Tributes were paid to prominent opposition politician and former political prisoner Mikhail Marynich at Sunday’s memorial service in Minsk that was attended by scores of people.

Mr. Marynich, a former government minister and ambassador, died after an illness on October 17. He was 74.

The mourners included, among others, former presidential candidates Aliaksandr Kazulin and Uladzimir Niakliayeu; Stanislau Shushkevich, Belarus’ first formal head of state; journalists Iosif Siaredzich, Aliaksandr Tamkovich and Sviatlana Kalinkina; Uladzimir Matskevich, head of the Board of the International Consortium “EuroBelarus”; Christopher Panico, political and economic counselor at the US embassy; Maira Mora, head of the European Union’s delegation to Belarus; Uladzimir Yarmoshyn, Belarus’ prime minister in the late 1990s and early 2001; and Ivan Tsitsiankou, a former head of the Presidential Administration’s property management department, BelaPAN said.

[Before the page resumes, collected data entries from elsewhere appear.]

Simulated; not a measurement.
{"formula": "BaAsSe3", "space_group": "P2_1/c", "property": "relaxed structure and formation energy", "method": {"name": "r²SCAN+rVV10", "program": "dft"}, "notes": ["A learned potential took the relaxation's first steps, and DFT finished it. No distortion of lower symmetry was looked for, except any that an order of spins or orbitals brings, so the crystal may be unstable against one.", "The hull is built from a list of measured and predicted phases of these elements, in the same method. Most of those were relaxed by a learned potential and then loosely by DFT, which in a few left the potential's cell as it was.", "A label such as Se1 counts that element's sites, in the structure's order.", "The formation energy is relative to bcc Ba, grey As and trigonal Se.", "Our list of phases has no other structure of this formula, so none was compared.", "The gap in r²SCAN+rVV10 is typically 20 to 30% too narrow, by our tests."], "structure": {"cell": {"a": 7.187, "b": 8.158, "c": 12.392, "beta": 124.15}, "sites": [["Ba", "4e", 0.207, 0.1025, 0.2495], ["As", "4e", 0.1257, 0.614, 0.067], ["Se", "4e", 0.1269, 0.1938, 0.9536], ["Se", "4e", 0.2936, 0.7083, 0.965], ["Se", "4e", 0.3602, 0.5047, 0.2722]], "relaxed_in": "r²SCAN+rVV10", "before_relaxation": {"source": "a calculated one from the Alexandria database", "space_group": "P2_1/c", "cell": {"a": 7.399, "b": 8.314, "c": 12.504, "beta": 124.31}, "sites": [["Ba", "4e", 0.2137, 0.1062, 0.2504], ["As", "4e", 0.1268, 0.6136, 0.0678], ["Se", "4e", 0.1186, 0.194, 0.9493], ["Se", "4e", 0.2864, 0.7091, 0.9623], ["Se", "4e", 0.3651, 0.5066, 0.2744]]}}, "values": {"formation_energy_eV_per_atom": -1.089, "energy_above_hull_meV_per_atom": 11, "cohesive_energy_eV_per_atom": 3.77, "band_gap_eV": 1.84, "gap_is_direct": false, "least_direct_gap_eV": 1.95, "density_g_per_cm3": 4.96, "volume_Å3_per_atom": 30.06, "magnetic_order": "none", "dimensions_of_bonding": 3, "is_polar": false, "nearest_neighbours_Å": {"As–Se": 2.3, "Ba–Se": 3.34}, "neighbours": {"Ba": "9 Se (8 at 3.34 to 3.48 and 1 at 4.01 Å)", "As": "3 Se (2 at 2.30 and 1 at 2.32 Å) and 1 As at 2.47 Å", "Se1": "1 As at 2.30 Å and 3 Ba (2 at 3.34 and 1 at 3.46 Å)", "Se2": "1 As at 2.32 Å and 3 Ba (1 at 3.41, 1 at 3.45 and 1 at 3.48 Å)", "Se3": "1 As at 2.30 Å and 3 Ba (1 at 3.37, 1 at 3.42 and 1 at 4.01 Å)"}, "shortest_distances_of_other_pairs_Å": {"Ba–As": 3.99}, "lowest_mixture_of_other_formulas": [{"formula": "Ba2As2Se5", "space_group": "P2_1", "share_of_atoms": 0.9, "formation_energy_eV_per_atom": -1.222, "structure_is_from": "the Materials Project"}, {"formula": "Se", "share_of_atoms": 0.1}], "energy_above_that_mixture_meV_per_atom": 11}, "notes_on_the_results": {"notes": ["Through its 9 Se, Ba shares faces with 2 Ba, edges with 2 Ba and 3 As, and corners with 8 Ba and 3 As. Through its 3 Se, As shares edges with 3 Ba, and corners with 3 Ba.", "The relaxed crystal is itself among the listed phases, one built by analogy with a form of BaPSe₃.", "No moments survive from a start with parallel spins.", "The band gap is indirect, from a point near k = (0.43, 0, −0.37) to a point near k = (0, 0.18, 0). The least direct gap lies at the zone-boundary point k = (0.5, 0, 0). Here k is in the reciprocal axes of the conventional cell."], "on_the_method": {"known_error": "On compounds with a large volume per atom in our tests, it missed measured formation enthalpies by 0.06 eV per atom and volumes by 1.7% on average. Its competing phases and elements may have used any of our builds. Put on one zero, their energies agreed within 0.13 meV per atom in nine of ten, but about one magnetic run in fifty ended in another state."}}, "run_times": {"relaxation_and_ground_state": ["The learned potential PET-MAD, first guess at the structure, which DFT may not use (20 atoms): 15 s on 4 vCPUs (AMD EPYC).", "r²SCAN+rVV10 single point, 2 runs (20 atoms): 16 s (24 k-points, spin-polarised) and 17 s (72 k-points) on 16 vCPUs (AMD EPYC).", "r²SCAN+rVV10 relaxation (20 atoms, 24 k-points, 7 steps): 21 s on 16 vCPUs (AMD EPYC).", "r²SCAN+rVV10 single point with band energies, 3 runs (20 atoms, 24 k-points): from 18 s (bands at 25 k-points) to 25 s (bands at 42 k-points) on 16 vCPUs (AMD EPYC), summing to 64 s.", "Together these used 32 vCPU-minutes."]}}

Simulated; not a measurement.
{"formula": "RbAs2F7", "space_group": "P1", "property": "orbital make-up of the electronic states", "method": {"name": "r²SCAN, with Löwdin's projections of the states", "program": "our DFT code", "known_error": "In our tests on 61 crystals, our DFT code and VASP agreed within 0.05 eV on a centre and 1 point on a share nine times in ten, but another choice of orbitals often changes a share by 10 to 60% of itself, and typically moves a centre by 0.1 eV, or by 0.3 for an early metal's d and 0.7 for a metal's p."}, "notes": ["Our DFT code projects the states on free atoms' orbitals, made orthogonal by Löwdin's method, and our own script averages over energy, so counts and shares are approximate.", "A shell's centre is the mean energy of the middle 80% of its filled states, over all its element's atoms, and its marks are the means around their 10% and 90% points. Its count includes its share of the bonds, so a formally empty shell has one too.", "What a shell has below the lowest energy that is counted, as in the 2s bands of N, O and F, is left out, so its count can be short.", "Energies are from the valence-band top, and states are counted down to −12 eV, or −17 for Rb 4p and As 4s. A shell may have gaps between its marks, so its centre is a mean and needn't be a level. Weight in a distant band can pull a mark far out, and the centre too.", "The shares of the highest filled and the lowest empty state are means over any states that are degenerate with them. Those within 0.3 eV can differ, since a flatter band nearby can outweigh that state.", "The rest of the states lies in shells that aren't named, such as most elements' outer s, or in no orbital, as between the atoms. Most metals' empty p shells aren't projected on, so their neighbours' counts and shares take in part of that weight.", "These states are calculated without spin–orbit coupling, which would split Rb 4p.", "The remaining notes are on the crystal's structure and ground state.", "The gap of a halide in r²SCAN is typically 25 to 35% too narrow, by our tests."], "caution": "The crystal's structure or ground state is in some doubt; see the notes after the results.", "structure": {"cell": {"a": 4.665, "b": 4.777, "c": 9.401, "alpha": 76.9, "beta": 87.75, "gamma": 62.96}, "sites": [["Rb", "1a", 0, 0, 0], ["As", "1a", 0.314, 0.4536, 0.6831], ["As", "1a", 0.4879, 0.0301, 0.3403], ["F", "1a", -0.1603, 0.0709, 0.3025], ["F", "1a", 0.2972, 0.4315, 0.8887], ["F", "1a", 0.2344, 0.3982, 0.224], ["F", "1a", 0.3998, 1.0443, 0.7347], ["F", "1a", 0.4268, 0.3734, 0.488], ["F", "1a", 0.5436, 0.8436, 0.1891], ["F", "1a", 0.7189, 0.3711, 0.7079]], "relaxed_in": "r²SCAN", "starting_structure": "a calculated one from the Alexandria database"}, "values": {"filled_shells": {"Rb 4p": {"electrons_per_atom": 6.0, "centre_eV": -7.95, "lower_mark_eV": -8.0, "upper_mark_eV": -7.7}, "As 4s": {"electrons_per_atom": 1.5, "centre_eV": -6.29, "lower_mark_eV": -9.7, "upper_mark_eV": -0.2}, "As 4p": {"electrons_per_atom": 1.3, "centre_eV": -3.92, "lower_mark_eV": -5.6, "upper_mark_eV": -0.3}, "F 2p": {"electrons_per_atom": 5.6, "centre_eV": -3.28, "lower_mark_eV": -6.0, "upper_mark_eV": -1.6}}, "shares_within_0.3_eV_of_the_valence_band_top_percent": {"F 2p": 55, "As 4s": 26, "As 4p": 17, "the rest": 3}, "shares_within_0.3_eV_of_the_conduction_band_bottom_percent": {"As 4p": 72, "F 2p": 15, "As 4s": 1, "the rest": 12}, "shares_of_the_highest_filled_state_percent": {"F 2p": 54, "As 4s": 27, "As 4p": 17, "the rest": 2}, "shares_of_the_lowest_empty_state_percent": {"As 4p": 72, "F 2p": 16, "As 4s": 1, "the rest": 11}}, "ground_state": {"method": "r²SCAN", "program": "our DFT code", "energy_above_hull_meV_per_atom": 20, "magnetic_order": "none"}, "notes_on_the_results": {"notes": ["The highest energy at which Rb 4p holds most of the states is −7.79 eV, and the next band begins 2.00 eV above that.", "The remaining notes are on the crystal's structure and ground state.", "The crystal's relaxation moved far from the starting structure.", "Another structure of this formula, one built by analogy with a form of KAs₂F₇, in space group P2_1/c, lies 19 meV per atom below the crystal."]}, "run_times": {"this_property": ["Our DFT code, r²SCAN single point with density of states (10 atoms, 108 k-points, 1,176-point k-mesh for the density of states): 81 s on 16 vCPUs (Intel Xeon)."]}}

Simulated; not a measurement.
{"formula": "Y4Ru2Pt", "space_group": "R-3m", "property": "optical response and colour of a metal", "method": {"name": "r²SCAN", "program": "dft", "known_error": "In our tests on 21 metals, its reflectance near 633 nm missed the measured one by 4 percentage points in the median, but by 19 to 28 in copper, TiN and AuAl₂, and in an earlier test by 38 in VN."}, "notes": ["The spectrum is that of independent particles, without local fields or spin–orbit coupling. The free electrons' damping isn't calculated, but taken as 0.1 eV. The transitions between bands are smeared by 0.1 eV, and their lifetimes, which would smooth peaks and dips, are left out.", "A reflectance is a flat surface's at normal incidence, and the colour is that of its mirror reflection in daylight. They and ε are means over polarisations. The film is free-standing and has that mean ε, and the sunlight is AM1.5G. The sphere is far smaller than the wavelength, and a value for a range is a mean over photon energy.", "The lowest plasmon is taken as the first energy at which ε₁ rises through zero with an ε₂ under 2, or under 5 if that zero is sharp. The strongest peak of energy loss can lie far higher. Over 8 eV ε₁ often grazes zero, so the plasmon can be many eV wide, and another zero could have counted. Its energy hasn't been tested against measurement."], "values": {"unscreened_plasma_energy_of_free_electrons_eV": 3.33, "least_unscreened_plasma_energy_over_polarisations_eV": 2.98, "polarisation_of_plasmon_and_onset": "across c", "lowest_plasmon_eV": 11.04, "interband_onset_eV": null, "reflectance_percent": {"450 nm": 44, "550 nm": 54, "633 nm": 61, "650 nm": 62}, "permittivity_at_633_nm": {"ε1": -6.9, "ε2": 18}, "interband_ε2": {"0.5 eV": 48, "0.75 eV": 54, "1 eV": 44, "1.25 eV": 36, "1.5 eV": 32, "2 eV": 17, "3 eV": 12, "5 eV": 9.3}, "plasmonic_quality_−ε1/ε2_at_633_nm": 0.38, "colour_CIELAB": {"L*": 79, "a*": 2, "b*": 10, "C*": 10}, "sunlight_absorbed_by_an_opaque_piece_percent": 41, "daylight_through_a_10_nm_film_percent": 30, "width_of_hyperbolic_range_eV": 0.0, "absorption_of_a_small_sphere_in_water_um2_per_um3": {"400 to 700 nm": 19, "700 to 1350 nm": 4.4}, "mean_interband_ε2_from_800_to_2500_nm": 43}, "structure": {"cell": {"a": 4.815, "c": 23.501}, "sites": [["Y", "6c", 0, 0, 0.1271], ["Y", "6c", 0, 0, 0.3778], ["Ru", "6c", 0, 0, 0.2517], ["Pt", "3a", 0, 0, 0]], "relaxed_in": "r²SCAN", "starting_structure": "a calculated one from the Alexandria database"}, "ground_state": {"method": "r²SCAN", "program": "dft", "energy_above_hull_meV_per_atom": 67, "magnetic_order": "none"}, "notes_on_the_results": {"notes": ["The free electrons' plasma energy is 3.33 eV (3.5 across c and 3.0 along c). The plasmon is given for light polarised across c, where the crystal conducts best. That polarisation's ε₁ first rises through zero at 0.62 eV, but with an ε₂ of 56 that is too damped to count as a plasmon. The lowest zero that is sharp, or has little loss, is the plasmon at 11.04 eV.", "For light polarised across c, the ε₂ of the transitions between bands is already over 1 at 0.3 eV, the lowest energy that is looked at, so no onset is given. A clear window, in which it stays under 1 just above the plasmon, is looked for only where the plasmon lies under 5 eV.", "The absorption of a small sphere of it in water has no strong, clear peak between 0.5 and 5 eV, but rises to 54 μm² per μm³ by 5 eV. The sphere's plasmon needs ε₁ near −3.5 and a small ε₂.", "From 3.34 eV to 4.05 eV, ε₁ is negative for one polarisation and positive for another, and that is the widest of several such stretches. But to count as hyperbolic it has to be larger in size than ε₂ in both, and no such range is 0.05 eV wide. Within that stretch it comes nearest at 3.56 eV, where ε is −1.3 + 11i across c and 1.2 + 11i along c."]}, "run_times": {"this_property": ["r²SCAN single point with independent-particle optics (7 atoms, 500 k-points, 129 bands, k·p interpolation between the k-points): 2.1 min on 4 vCPUs (Intel Xeon)."]}}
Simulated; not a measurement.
{"material": "amorphous Ge₂₂Se₃₉Te₃₉", "nominal_atomic_percent": {"Ge": 22.0, "Se": 39.0, "Te": 39.0}, "how_its_cells_were_made": "A learned potential (a NEP) cooled 6 melts of about 100 atoms (starting temperature 1200 K) at 0.7 K/ps, under 0.3 GPa, and another, PET-MAD, annealed them. VASP, in r²SCAN+rVV10 without spin, then relaxed each glass's atoms and volume at 0 K. The melts were cooled under a load, which was chosen to bring six trial glasses near their measured densities. So fast a quench leaves more disorder than a real glass has, and the composition may really crystallise or unmix.", "cell": "Number 5 of 6. One cell's values scatter about the glass's.", "atoms_in_the_cell": {"Ge": 22, "Se": 39, "Te": 39}, "structure": {"method": "A learned potential's quench, last relaxed in r²SCAN+rVV10 by our DFT code.", "cubic_cell_side_angstrom": 15.06, "positions_angstrom": {"Ge": [[4.55, 3.04, 9.66], [4.29, 8.64, 0.89], [2.76, 11.99, 12.76], [8.19, 10.63, 6.36], [14.73, 8.12, 6.38], [2.45, 15.03, 2.62], [11.89, 2.15, 6.08], [11.27, 12.53, 6.59], [11.2, 4.61, 7.86], [9.08, 14.41, 12.2], [7.68, 7.19, 2.46], [1.39, 11.67, 6.83], [5.9, 10.08, 4.38], [9.89, 12.85, 0.16], [14.4, 14.43, 6.57], [0.42, 0.86, 0.61], [14.89, 14.06, 12.39], [9.17, 4.49, 0.34], [6.9, 1.06, 10.07], [8.72, 12.89, 9.03], [14.09, 13.33, 8.78], [13.12, 7.43, 8.98]], "Se": [[10.81, 14.5, 13.79], [14.1, 0.79, 13.76], [9.44, 14.01, 7.06], [0.93, 10.53, 12.44], [12.04, 8.9, 10.52], [10.77, 2.28, 8.18], [13.77, 14.95, 10.45], [6.84, 12.14, 5.11], [8.15, 10.62, 8.71], [6.6, 13.83, 9.55], [2.67, 10.38, 0.96], [6.64, 2.82, 8.5], [1.55, 13.88, 5.91], [14.24, 1.7, 6.23], [3.49, 12.33, 15.0], [3.26, 7.09, 2.29], [10.27, 12.96, 10.77], [7.59, 13.47, 0.54], [0.57, 6.45, 4.92], [2.15, 14.13, 11.91], [2.79, 0.76, 0.39], [12.83, 5.12, 9.51], [7.79, 6.42, 0.22], [0.85, 11.86, 9.14], [4.16, 13.53, 3.32], [12.17, 4.49, 5.66], [12.37, 11.69, 8.49], [10.43, 10.56, 5.56], [9.83, 4.37, 13.12], [2.68, 2.55, 8.28], [4.82, 1.25, 11.2], [0.21, 14.23, 2.31], [7.11, 8.59, 5.8], [12.78, 13.53, 5.07], [12.4, 7.78, 6.74], [0.39, 7.98, 8.66], [4.8, 7.74, 13.8], [3.56, 9.76, 4.6], [8.81, 1.54, 11.35]], "Te": [[8.99, 4.93, 4.82], [3.56, 10.3, 7.09], [14.06, 11.85, 13.43], [6.16, 9.8, 12.97], [10.09, 10.24, 2.39], [13.56, 8.1, 14.25], [13.73, 6.79, 3.27], [14.51, 8.89, 1.59], [11.54, 13.2, 2.12], [3.69, 6.14, 6.82], [4.41, 10.78, 11.13], [7.37, 4.9, 12.17], [1.71, 4.94, 8.23], [10.05, 7.62, 3.44], [11.26, 0.98, 2.07], [10.89, 7.19, 12.02], [0.54, 7.13, 12.6], [14.98, 3.24, 1.59], [6.4, 5.59, 4.1], [5.43, 6.95, 8.93], [9.02, 6.02, 7.67], [0.11, 4.44, 12.16], [14.87, 10.43, 5.18], [8.09, 2.15, 0.74], [4.81, 4.0, 1.23], [2.52, 3.38, 12.97], [8.56, 7.0, 10.47], [5.86, 0.39, 3.06], [4.28, 5.32, 10.98], [2.33, 2.05, 4.26], [6.62, 9.64, 1.83], [13.1, 4.1, 14.86], [11.23, 4.38, 1.9], [6.89, 13.35, 13.14], [4.9, 1.79, 5.23], [2.78, 5.48, 0.11], [10.03, 10.32, 14.6], [5.96, 2.72, 14.12], [10.08, 1.13, 4.51]]}}, "density": {"method": "The volume that VASP's r²SCAN+rVV10 gave after the learned potential's quench.", "known_error": "It was about 4% under the measured density in 32 chalcogenide glasses and films.", "g_per_cm3": 4.69}, "thermal_conductivity": {"method": "Calculated by the harmonic theory of Allen and Feldman, in r²SCAN+rVV10 without spin, by our plane-wave PAW DFT code. That relaxed the cell's atoms again at its volume, to 0.003 eV/Å, and found its force constants by perturbation theory, at 300 eV and Γ. They were interpolated to 4×4×4 wavevectors, with the long-ranged forces of the Born charges. A mode's diffusivity sums its couplings to the others by the heat flux, and we gave that sum's delta function a Gaussian's standard deviation of 0.32 meV, which is four spacings of the lower half of the modes. The modes have Bose–Einstein statistics, and the structure is frozen at every temperature. Anharmonicity, the long free paths of sound waves, any electrons' heat and a film's interfaces are left out.", "known_error": "It usually reads low, and it failed its check on changes. For about 35 chalcogenide glasses and films at room temperature, it gave a median of about 0.75 of the measured value, and 0.6 to 1.15 for eight in ten. Most bulk selenides read about 0.7, as did Ge₂Sb₂Te₅, the best-measured film, while one laboratory's films and two Te-rich glasses mostly read high. It followed the changes among bulk Ge–Ga–Se glasses, but among like tellurides it did worse than assuming none. Other temperatures are unchecked, and many such glasses soften or crystallise below 600 K.", "at_300_k_w_per_m_k": 0.11, "along_x_y_and_z_at_300_k_w_per_m_k": [0.101, 0.111, 0.117], "by_temperature_w_per_m_k": {"100 K": 0.102, "150 K": 0.106, "200 K": 0.108, "250 K": 0.109, "300 K": 0.11, "400 K": 0.111, "500 K": 0.111, "600 K": 0.111}}, "dielectric_response": {"method": "Perturbation theory in r²SCAN+rVV10 by our DFT code, on one shifted k-point, with the ions' part from the harmonic modes at Γ. One soft mode can dominate that part in a cell.", "known_error": "These weren't checked against measurements, and defect levels in a quenched cell's gap can inflate them. In 99 chalcogenide cells the electronic constant was a median 6% above that of a method in VASP, and the static one 9%. In this cell, the program warned that the k-points may be too few for this response.", "electronic_dielectric_constant": 9.15, "static_dielectric_constant": 15.2, "mean_born_charges_e": {"Ge": 2.32, "Se": -1.26, "Te": -0.05}}, "run_times": ["r²SCAN+rVV10 relaxation, perturbation theory with a field and Allen–Feldman sums in our DFT code (100 atoms): 3,391 s on 16 vCPUs (AMD EPYC)."]}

Mr. Marynich was laid to rest at the Uschodnija cemetery in northeastern Minsk later on Sunday.

Born in the Homiel region, Mr. Marynich graduated from two universities and also finished the Communist Party Higher School in Minsk before his election to the Supreme Soviet of the Belarusan Soviet Socialist Republic in 1990.

In the 1990s and early 2000s, Mr. Marynich served as Prague-based ambassador to the Czech Republic, Hungary and Slovakia, and Riga-based ambassador to Latvia, Estonia and Finland. In addition, he served as minister for external economic relations between 1994 and 1998.

The politician planned to run for president in 2001 but failed to gather the required number of ballot-access signatures.

In December 2004, Mr. Marynich was sentenced to five years in prison in a bizarre case in which he was found guilty of stealing computers from the US Embassy in Minsk, although the embassy had not reported any such theft. In 2005, Amnesty International declared Mr. Marynich a prisoner of conscience. He was released on parole in April 2006, more than one year after suffering a stroke behind the bars.